= WHAT YOU WILL DO =
According to the football preview, whose projections for the 2011 season have the Saints and Packers very close?

= PROVIDED TEXT =
[Start of section]

Unfortunately, there are no stats on-hand to say "hey, the Packers and Saints can really throw the ball well" just quite yet. At least not for this season anyway. But, it's quite interesting that the Saints and Packers are very close in Football Outsiders' projections for the 2011 season. Green Bay's defensive DVOA is nearly elite (like, almost top-six) and a very stout good offense (like, almost top-10).

New Orleans doesn't project to having a particularly impressive defense, but their offensive DVOA is elite, ranking in the top-five.

3. Key Matchup to Watch
With that nerdiness in mind, perhaps the best matchup to pick is Aaron Rodgers vs. Greg Williams. Look, Rodgers may not like fancy GQ photospreads, but he's a very talented quarterback who, as Ryan and I mentioned above, has gotten very good at moving quickly through his progressions. Add in his athleticism and unbelievable arm and, yeah, he's very good at football and very difficult to contain.

[End of section]

= DATA TO EXAMINE =
[Start of section]

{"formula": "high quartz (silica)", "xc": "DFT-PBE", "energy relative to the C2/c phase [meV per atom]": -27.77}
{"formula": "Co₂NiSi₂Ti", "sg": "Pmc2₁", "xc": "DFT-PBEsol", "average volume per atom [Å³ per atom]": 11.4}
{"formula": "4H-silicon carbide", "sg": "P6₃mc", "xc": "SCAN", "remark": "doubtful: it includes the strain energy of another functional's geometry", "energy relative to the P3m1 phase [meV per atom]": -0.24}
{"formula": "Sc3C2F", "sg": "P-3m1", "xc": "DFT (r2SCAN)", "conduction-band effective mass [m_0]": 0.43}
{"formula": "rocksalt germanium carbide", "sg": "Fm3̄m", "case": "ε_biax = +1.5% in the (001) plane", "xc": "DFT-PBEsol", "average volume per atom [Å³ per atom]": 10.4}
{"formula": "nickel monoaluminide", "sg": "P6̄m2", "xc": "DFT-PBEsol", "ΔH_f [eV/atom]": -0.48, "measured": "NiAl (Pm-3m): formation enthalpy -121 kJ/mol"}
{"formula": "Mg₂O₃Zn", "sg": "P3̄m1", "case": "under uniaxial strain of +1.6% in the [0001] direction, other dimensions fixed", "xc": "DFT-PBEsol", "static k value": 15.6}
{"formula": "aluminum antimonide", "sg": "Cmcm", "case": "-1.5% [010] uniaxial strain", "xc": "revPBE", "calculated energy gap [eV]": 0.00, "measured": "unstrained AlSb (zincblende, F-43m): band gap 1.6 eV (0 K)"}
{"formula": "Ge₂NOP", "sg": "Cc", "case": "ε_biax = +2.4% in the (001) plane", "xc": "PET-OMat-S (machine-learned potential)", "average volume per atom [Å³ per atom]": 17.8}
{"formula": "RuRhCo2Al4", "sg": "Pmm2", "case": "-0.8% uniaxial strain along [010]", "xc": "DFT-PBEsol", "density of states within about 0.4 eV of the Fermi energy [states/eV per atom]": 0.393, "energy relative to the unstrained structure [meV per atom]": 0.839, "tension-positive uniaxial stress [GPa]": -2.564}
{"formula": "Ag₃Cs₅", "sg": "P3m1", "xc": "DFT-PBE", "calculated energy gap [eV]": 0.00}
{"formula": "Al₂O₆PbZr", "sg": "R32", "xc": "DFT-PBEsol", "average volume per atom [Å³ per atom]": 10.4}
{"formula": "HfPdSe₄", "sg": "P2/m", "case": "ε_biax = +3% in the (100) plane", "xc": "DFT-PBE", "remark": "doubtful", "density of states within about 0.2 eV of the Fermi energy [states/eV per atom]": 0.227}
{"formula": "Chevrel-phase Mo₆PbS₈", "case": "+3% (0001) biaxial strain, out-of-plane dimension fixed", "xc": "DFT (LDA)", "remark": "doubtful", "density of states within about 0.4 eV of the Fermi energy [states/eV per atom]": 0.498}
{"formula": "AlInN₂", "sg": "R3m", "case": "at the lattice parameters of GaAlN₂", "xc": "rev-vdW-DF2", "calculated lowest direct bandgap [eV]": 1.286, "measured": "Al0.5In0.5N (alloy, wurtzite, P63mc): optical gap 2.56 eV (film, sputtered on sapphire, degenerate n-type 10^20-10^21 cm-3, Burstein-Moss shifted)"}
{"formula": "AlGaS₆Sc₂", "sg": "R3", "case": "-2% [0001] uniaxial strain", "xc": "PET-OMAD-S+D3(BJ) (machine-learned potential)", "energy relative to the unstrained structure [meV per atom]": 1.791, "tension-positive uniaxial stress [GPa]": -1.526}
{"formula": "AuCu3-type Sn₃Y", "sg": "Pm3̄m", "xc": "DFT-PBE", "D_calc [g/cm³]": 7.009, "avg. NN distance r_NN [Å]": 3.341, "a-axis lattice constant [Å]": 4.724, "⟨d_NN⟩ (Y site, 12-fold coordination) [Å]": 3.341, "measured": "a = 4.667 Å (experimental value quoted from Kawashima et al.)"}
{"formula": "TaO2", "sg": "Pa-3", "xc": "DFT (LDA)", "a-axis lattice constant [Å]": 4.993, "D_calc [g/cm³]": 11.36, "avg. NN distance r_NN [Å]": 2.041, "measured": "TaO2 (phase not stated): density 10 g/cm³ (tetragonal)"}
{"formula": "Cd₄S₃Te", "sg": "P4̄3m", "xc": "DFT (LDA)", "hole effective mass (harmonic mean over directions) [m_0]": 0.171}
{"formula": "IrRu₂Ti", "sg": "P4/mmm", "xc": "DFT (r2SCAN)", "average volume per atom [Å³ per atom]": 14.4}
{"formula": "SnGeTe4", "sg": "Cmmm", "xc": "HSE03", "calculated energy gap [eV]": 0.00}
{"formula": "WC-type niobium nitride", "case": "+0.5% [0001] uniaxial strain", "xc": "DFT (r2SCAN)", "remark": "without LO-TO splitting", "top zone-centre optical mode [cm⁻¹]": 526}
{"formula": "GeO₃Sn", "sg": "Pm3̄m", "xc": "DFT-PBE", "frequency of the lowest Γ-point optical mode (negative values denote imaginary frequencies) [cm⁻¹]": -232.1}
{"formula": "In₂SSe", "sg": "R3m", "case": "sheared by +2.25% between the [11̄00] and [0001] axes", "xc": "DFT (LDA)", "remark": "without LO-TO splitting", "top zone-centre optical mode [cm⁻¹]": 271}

[End of section]

= ANSWER BOX =
Football Outsiders' projections.